Assembly to meet March 27 for voting – New MPs Mulla, Kandari sworn in

KUWAIT: Commerce and Industry Minister Khaled Al-Roudhan is seen during a session of the National Assembly yesterday. – Photo by Yasser Al-Zayyat

KUWAIT: Ten MPs yesterday filed a no-confidence motion against Commerce and Industry Minister Khaled Al-Roudhan following a marathon nine-hour grilling in which the minister faced allegations of financial and administrative violations. Roudhan categorically denied the allegations and vowed to forge ahead with reforms, saying that he was grilled for “known reasons”, but did not name them. “I know why I was grilled. It is very clear,” said the minister without elaborating.

At the end of the grilling, Speaker Marzouq Al-Ghanem said he received a no-confidence motion against the minister and that a special session will be held on March 27 to vote on it.

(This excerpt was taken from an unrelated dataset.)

Calculated properties

We ran MACE-MPA-0 (machine-learned potential) on the bismuth silver gallium sulfide BiAg$_{2}$GaS$_{4}$ (#82) and found that its softest optical mode frequency at q = 0 (negative if unstable) is 24.81 cm⁻¹. We ran PET-OMAD-S (machine-learned potential) on HfSi$_{3}$C$_{4}$ (#160) and found that its softest optical mode frequency at q = 0 (negative if unstable) is 65.86 cm⁻¹. When B$_{2}$NP (#115) is calculated with vdW-DF2, the softest optical mode frequency at q = 0 (negative if unstable) is 256.5 cm⁻¹. We ran DFT (PBEsol) on Sr4ZnO5 (I4) and found that its softest optical mode frequency at q = 0 (negative if unstable) is -88.27 cm⁻¹. When the cadmium indium oxide Cd$_{2}$In$_{2}$O$_{5}$ (#160) is calculated with DFT (PBEsol), the softest optical mode frequency at q = 0 (negative if unstable) is 37.76 cm⁻¹. We ran DFT (PBEsol) on the tantalum titanium tin carbide TaTiSn$_{2}$C$_{4}$ (#156) and found that its softest optical mode frequency at q = 0 (negative if unstable) is 49.00 cm⁻¹. When TaPt$_{2}$ intermetallic (#71) (at 3 GPa) is calculated with DFT (PBEsol), the softest optical mode frequency at q = 0 (negative if unstable) is 112.2 cm⁻¹. We ran HSE06 hybrid DFT on the molybdenum zirconium carbide MoZr$_{2}$C$_{3}$ (#156) and found that its softest optical mode frequency at q = 0 (negative if unstable) is 72.36 cm⁻¹. When ordered Zn$_{0.25}$Hg$_{0.75}$Te (#38) is calculated with DFT (PBEsol), the softest optical mode frequency at q = 0 (negative if unstable) is 16.29 cm⁻¹. When Ca$_{2}$PtPd intermetallic (#225) is calculated with HSE06 hybrid DFT, the softest optical mode frequency at q = 0 (negative if unstable) is 64.34 cm⁻¹. When the potassium indium selenide KInSe (#63) is calculated with r2SCAN meta-GGA, the softest optical mode frequency at q = 0 (negative if unstable) is 52.90 cm⁻¹. When TiRh$_{2}$Pd intermetallic (#123) is calculated with HSE06 hybrid DFT, the softest optical mode frequency at q = 0 (negative if unstable) is 143.1 cm⁻¹. We ran DFT (PBEsol) on Sc$_{4}$PdNi$_{2}$Cu intermetallic (#166) (-0.5% biaxial strain in the (10-10) plane) and found that its softest optical mode frequency at q = 0 (negative if unstable) is 72.61 cm⁻¹. We ran MACE-MPA-0 (machine-learned potential) on Pb6S5Se (P-3m1) and found that its softest optical mode frequency at q = 0 (negative if unstable) is 15.67 cm⁻¹. When the tungsten germanide WGe$_{2}$ (#139) is calculated with BEEF-vdW, the softest optical mode frequency at q = 0 (negative if unstable) is 165.0 cm⁻¹. When the cadmium arsenide CdAs$_{2}$ (#98) (-2.25% uniaxial strain along [110]) is calculated with DFT-LDA, the softest optical mode frequency at q = 0 (negative if unstable) is 48.69 cm⁻¹. We ran r2SCAN meta-GGA on Cu$_{2}$ZnZrS$_{2}$Te$_{2}$ (#42) (at 4 GPa) and found that its softest optical mode frequency at q = 0 (negative if unstable) is 65.80 cm⁻¹. When AgYScAl intermetallic (#216) is calculated with HISS, the softest optical mode frequency at q = 0 (negative if unstable) is 89.74 cm⁻¹. When Mn5Al2 (C2/m) (at 6 GPa) is calculated with CHGNet 0.3.0 (machine-learned potential), the softest optical mode frequency at q = 0 (negative if unstable) is 110.5 cm⁻¹. When MgMoRh2 (P4/mmm) is calculated with PET-OMat-S (machine-learned potential), the softest optical mode frequency at q = 0 (negative if unstable) is 131.7 cm⁻¹. When In2Al2N3As (Cm) is calculated with DFT (PBEsol), the softest optical mode frequency at q = 0 (negative if unstable) is 77.97 cm⁻¹. We ran r2SCAN meta-GGA on double perovskite Ba2YSbO6 (Fm-3m) and found that its softest optical mode frequency at q = 0 (negative if unstable) is 26.06 cm⁻¹, its average high-frequency dielectric constant is 3.954, its mean long-wavelength refractive index is 1.988 and its birefringence Δn (n$_{e}$ − n$_{o}$) is 0.000. We ran MACE-MPA-0 (machine-learned potential) on the lead gallium aluminum oxide PbGaAlO$_{4}$ (#125) and found that its softest optical mode frequency at q = 0 (negative if unstable) is -77.99 cm⁻¹. We ran r2SCAN meta-GGA on Na$_{2}$GeN$_{2}$ (#139) (+0.75% biaxial strain in the (100) plane) and found that its softest optical mode frequency at q = 0 (negative if unstable) is 102.8 cm⁻¹. When the lithium oxide Li$_{2}$O (#62) is calculated with r2SCAN+D4, the softest optical mode frequency at q = 0 (negative if unstable) is 161.5 cm⁻¹, the average high-frequency dielectric constant is 2.865 and the mean long-wavelength refractive index is 1.692. As measured, Li2O (Fm-3m) has an electronic permittivity of 2.68 (infrared reflectivity). As measured, Li2O (cubic, Fm-3m) has a refractive index of 1.644 (at 589 nm, 298 K). We ran PET-OMAD-S+D3(BJ) (machine-learned potential) on the aluminum telluride Al$_{2}$Te$_{5}$ (#36) and found that its softest optical mode frequency at q = 0 (negative if unstable) is 26.63 cm⁻¹. When HfTi$_{3}$CN$_{3}$ (#221) is calculated with DFT-LDA, the softest optical mode frequency at q = 0 (negative if unstable) is 206.8 cm⁻¹. When CrNi$_{2}$Ag intermetallic (#123) is calculated with HSE06 hybrid DFT, the softest optical mode frequency at q = 0 (negative if unstable) is 97.61 cm⁻¹. When Al$_{5}$C$_{3}$N (#186) (+1.5% biaxial strain in the (10-10) plane) is calculated with r2SCAN meta-GGA, the softest optical mode frequency at q = 0 (negative if unstable) is 83.01 cm⁻¹, the average high-frequency dielectric constant is 6.554 and the mean long-wavelength refractive index is 2.560. When Mg$_{2}$SiO$_{4}$ (#122) is calculated with r2SCAN meta-GGA, the softest optical mode frequency at q = 0 (negative if unstable) is 91.93 cm⁻¹, the average κ$_{L}$ at 300 K is 11.16 W/(m K), the 300 K lattice thermal conductivity (LTC) transverse to the c axis is 10.85 W/(m K), the c-axis lattice thermal conductivity at 300 K is 11.77 W/(m K) and the directionally averaged lattice thermal conductivity at 300 K without isotope scattering is 11.27 W/(m K). In the lab, Mg2SiO4 (forsterite, Pnma) shows a thermal conductivity of 3.3 W/(m K) (ceramic), a thermal conductivity of 5.12 W/(m K) (average over directions) and a thermal conductivity of 3 W/(m K) (ceramic, approximate typical value). We ran DFT (PBEsol) on Ag$_{2}$GeTe$_{3}$ (#44) (remark: metallic, and in good metals electrons carry most of the heat; the lattice part leaves out scattering by electrons, so may be too high) and found that its softest optical mode frequency at q = 0 (negative if unstable) is 25.60 cm⁻¹, its average κ$_{L}$ at 300 K is 1.476 W/(m K) and its directionally averaged lattice thermal conductivity at 300 K without isotope scattering is 1.484 W/(m K). We ran vdW-DF3-opt2 on HfTa$_{2}$ intermetallic (#191) and found that its softest optical mode frequency at q = 0 (negative if unstable) is -79.53 cm⁻¹.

The motion needs the votes of 25 elected MPs to pass, and if approved, it would mean an automatic dismissal of the minister. Cabinet ministers are not allowed to vote on such motions.

Those who signed the motion are MPs Abdulkarim Al-Kandari, Khaled Al-Otaibi, Saleh Ashour, Al-Humaidi Al-Subaei and Mubarak Al-Hajraf (the two grillers), Mohammad Al-Mutair, Farraj Al-Arbeed, Thamer Al-Suwait, Shuaib Al-Muwaizri and Abdullah Fahhad. The motion was submitted after the two grillers charged that the minister did not answer their questions and that he failed to respond to the issues raised by the grilling. The minister denied the claims.

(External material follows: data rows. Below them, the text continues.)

Computed values

The reaction O-H* + MoCl5 → O-MoCl4* + HCl at a full inhibitor layer of butylsilane (bound by SiH3(nBu) + H* → SiC4H11* + H2; 2.7 per nm²) on a-Al₂O₃ slab with 7.2 surface OH per nm² (A = 1.11 nm², P = 10 Pa) was studied in transition-state theory on HSE06-D3(BJ)//r2SCAN+rVV10 (remark: not checked against measurements; an unconfirmed saddle; one patch of a glass that a learned potential made; the slab has a lower form; with estimated vibrations), where its log10 of the rate constant of the reaction from the adsorbed state in s⁻¹ (400 °C) equals 2.7.
NH₃* → NH₂* + H* on EtCp-precovered Ru(0001) (1.9 EtCp/nm²) (surface cell area 1.59 nm²) was studied in optB88-vdW//rev-vdW-DF2 (remark: not checked against measurements), where its reaction energy (each species adsorbed separately) equals -0.28 eV.
Within PBEsol, an ordered alloy with B on 1 of 8 Si sites in Si in No. 227 (electrically neutral P-43m cell of Si₇B, shear loading along [11-2] on (111), fully relaxed apart from the imposed shear) is found to have a true shear stress (at 1.4% shear strain) of 0.45 GPa, a true shear stress (at 3.5% shear strain) of 1.11 GPa, a true shear stress (at 7% shear strain) of 2.43 GPa, a true shear stress (at 10.5% shear strain) of 3.80 GPa, a true shear stress (at 14% shear strain) of 5.12 GPa and a true shear stress (at 17.5% shear strain) of 6.04 GPa.
Within rev-vdW-DF2, an ordered monolayer of the alkyne C14H26 (R-C≡CH → RCC* + ½ H2, R = dodecyl) on bare Cu(111) (4.55 molecules per nm², 1 per cell) (remark: this kind of calculation missed its lab check) is found to have a monolayer thickness (from the uncoated surface's top atom to the molecules', not counting H) of 14.1 Å.
gaseous MoOCl(NEt2) (name: chloro(diethylamido)oxomolybdenum) was studied in ωB97M-V//ωB97X-D3(BJ) (remark: not checked against measurements; a ground state's spin is unsure; spin-contaminated), where its vertical ionization energy equals 7.92 eV.
the product complex for the gas-phase ligand-exchange reaction Zn(C₂H₅)₂ + AlH₃ → ZnH(C₂H₅) + AlH₂(C₂H₅) (in the singlet electronic state) was studied in ωB97X-D3(BJ), where its Zn-C distance (bond that the reaction breaks) equals 3.54 Å, its Zn-C Mayer bond order (bond that the reaction breaks) equals 0.00, its Al-H distance (bond that the reaction breaks) equals 1.74 Å, its Al-H Mayer bond order (bond that the reaction breaks) equals 0.47, its Zn-H distance (bond that the reaction forms) equals 1.75 Å and its Zn-H Mayer bond order (bond that the reaction forms) equals 0.48.
The reaction 1/2 Cl2(g) → Cl(surface) on Cl-covered Ag(111) at a coverage of 4.6 Cl atoms/nm², starting from the clean surface (0.86 nm² surface cell) was studied in r2SCAN+rVV10 (remark: this method missed its lab check), where its mean reaction energy (from zero up to this coverage) equals -2.03 eV and its mean reaction energy (from 3.5 per nm² up to this coverage) equals -2.01 eV.
MoO2Br2 adsorbed on a full inhibitor layer of acetic acid (bound by AcOH → C2H3O* + O* + ½ H2; 3.9 per nm²), less one molecule per cell, on clean molybdenum (110) surface (1.54 nm² supercell) was studied in rev-vdW-DF2//r2SCAN+rVV10 (remark: not checked against measurements), where its molecular adsorption energy (negative if bound) equals -2.64 eV.
An oxygen-site vacancy next to substitutional tin on the hafnium site (VO–SnHf) in monoclinic HfO₂ (charge -1, spin 1/2, on the O site with 3 Hf at a mean 2.08 Å, about C1 symmetry, nucleus: Hf with 6 O at 2.03 to 2.19 Å, 3.4 Å from the atom with the most spin) was studied in PBEsol on HSE06 geometries, where its net spin on the atom (in its Voronoi cell) equals 0.099 electrons.
the gas-phase ion-pair formation e⁻ + HfCl4(NMe3) → HfCl4⁻ + NMe3⁺ + e⁻ was studied in PBE0-D3(BJ)//ωB97X-D3(BJ) (remark: not checked against measurements), where its thermochemical threshold energy at 0 K equals 7.46 eV.
the gas-phase reaction MoCl5 + Si(OH)(CH3)(OSiH3)2 → Mo(OSi(CH3)(OSiH3)2)Cl4 + HCl (second reactant: a molecular model of a silanol beside a methyl; surface modeled: a low-k organosilicate) was studied in transition-state theory with Eckart tunneling on ωB97M-V//ωB97X-D3(BJ) (remark: not checked against measurements; overstated, as the saddle lies below the reactants), where its log10 of the rate constant in cm³ molecule⁻¹ s⁻¹ (100 °C, high-pressure limit) equals -16.3, its log10 of the rate constant in cm³ molecule⁻¹ s⁻¹ (200 °C, high-pressure limit) equals -16.5, its log10 of the rate constant in cm³ molecule⁻¹ s⁻¹ (300 °C, high-pressure limit) equals -16.6 and its log10 of the rate constant in cm³ molecule⁻¹ s⁻¹ (400 °C, high-pressure limit) equals -16.6.
An H atom (neighbours In at 1.80 Å (which has 4 O), In at 2.03 Å (5 O); nearest O at 2.64 and 2.76 Å) at an O vacancy holding one H (charge -1; as H on metal; the missing O was bonded to 2 In and 1 Zn; nearest metals In at 1.9 Å, Zn at 2.1 Å, In at 2.2 Å, In at 3.2 Å and Zn at 3.6 Å) in a-In-Zn-O (cation ratio In:Zn = 1:1) was studied in HSE06 on r2SCAN geometries (remark: such values missed their lab check, which had only other elements; a learned potential made the glass; the structure isn't a minimum in HSE06; it may ionize in a larger cell; metals trap two of the electrons, and in HSE06 such forms are almost never as stable as charge +1), where its quadrupole coupling C_Q of ²H equals 0.075 MHz and its field-gradient asymmetry η equals 0.03.
Within r2SCAN, nitrogen incorporated in place of oxygen in an amorphous Ga-Zn-O network (Ga-to-Zn ratio of 1 to 2) (O site originally coordinated by Ga (1.87 Å) and three Zn (1.99, 2.20 and 2.21 Å)) (remark: a learned potential made the glass; not checked against measurements, and a related check on crystals missed; one site in one model) is found to have a transition level above valence band (+1/-1) of 0.11 eV.
The reaction Ni* + NH3(g) → Ni(NH3)* at a top Ni atom (originally bonded to 5 Cl) on NiCl₂ (10-14) (1.44 nm² surface cell) was studied in rev-vdW-DF2//r2SCAN+rVV10 (remark: not checked against measurements), where its reaction energy of the ligand's uptake equals -1.14 eV.
a substitutional Ga impurity at a lattice site 4.6 Å beneath the (111) surface of Pt was studied in rev-vdW-DF2 (remark: this method missed its lab check on pure metals), where its substitution energy (Ga taken from gaseous GaH3 minus 3/2 H2, Pt returned to solid Pt) equals -3.16 eV.
dissociative electron ionisation of isolated Nb(O)H₃ to Nb(O)H₂⁺ + H + 2e⁻ (cation rearranged) was studied in CCSD(T)//ωB97X-D3(BJ) (remark: not checked against measurements; some of this molecule's thresholds have a large triples correction; a ground state's spin is unsure), where its thermochemical threshold energy at 0 K equals 10.85 eV.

The two lawmakers who grilled the minister detailed a number of alleged financial and administrative violations, especially with regards to a real estate cheating scandal, the small- and medium-sized enterprises fund and the public industrial authority. Hajraf accused the minister of failing to confront the so-called real estate cheating scandal, saying 11,000 victims or a total of 60,000 people – if their family members are included – have been harmed.

He said that the total amounts involved in the scandal reached KD 500 million and that some of the cheating companies’ owners are not Kuwaiti, and accordingly, no one will be able to compensate the victims. Several real estate companies operating in the country sold thousands of houses in several foreign countries, and most of the transactions were found to be fraudulent. Hajraf charged corruption is rife in the public industrial authority, saying that several such cases are being studied by the anti-corruption authority.

Subaei accused the minister of failing to impose the law on the national fund for small and medium projects, saying it is full of corruption. He also accused him of appointing more expatriates in the ministry. Roudhan however denied the allegations and said he was pleased to be questioned in the Assembly because this gives him the chance to explain what he has achieved. He said that the real estate cheating scandal took place before he became minister and it was he who began implementing solutions and referred some of the complaints to the public prosecution.

Roudhan said 90 percent of the 976 complaints were submitted during his term and that as many as 687 cases were sent to the public prosecution. The minister also denied alleged corruption at the industrial authority, saying that he began distributing industrial plots in a very transparent manner after the distribution had been suspended for 12 years. He said that he sacked the head of the small and medium enterprises fund after he refused to cooperate with the Audit Bureau investigation into alleged violations.

He added that the fund’s case is still with the Audit Bureau and that the ministry has managed to take back money spent illegally. But the two lawmakers accused Roudhan of not answering all the issues and charged that the minister did not respond to several charges of corruption and violations.

Earlier, Bader Al-Mulla and Abdullah Al-Kandari were sworn in after their victory in the recently-held by-elections in the second and third constituencies. Mulla, born in 1971, holds a PhD in civil law and is a lawyer at the court of cassation and constitutional court. He is also a professor of civil law at Saad Al-Abdullah Academy for Security Sciences and a lecturer at Kuwait University. Also born in 1971, Kandari has a master’s degree in law from Kuwait University. He is also a lawyer at the court of cassation and constitutional court, and is a member of the Brussels-based International Federation of Journalists (IFJ), among other posts.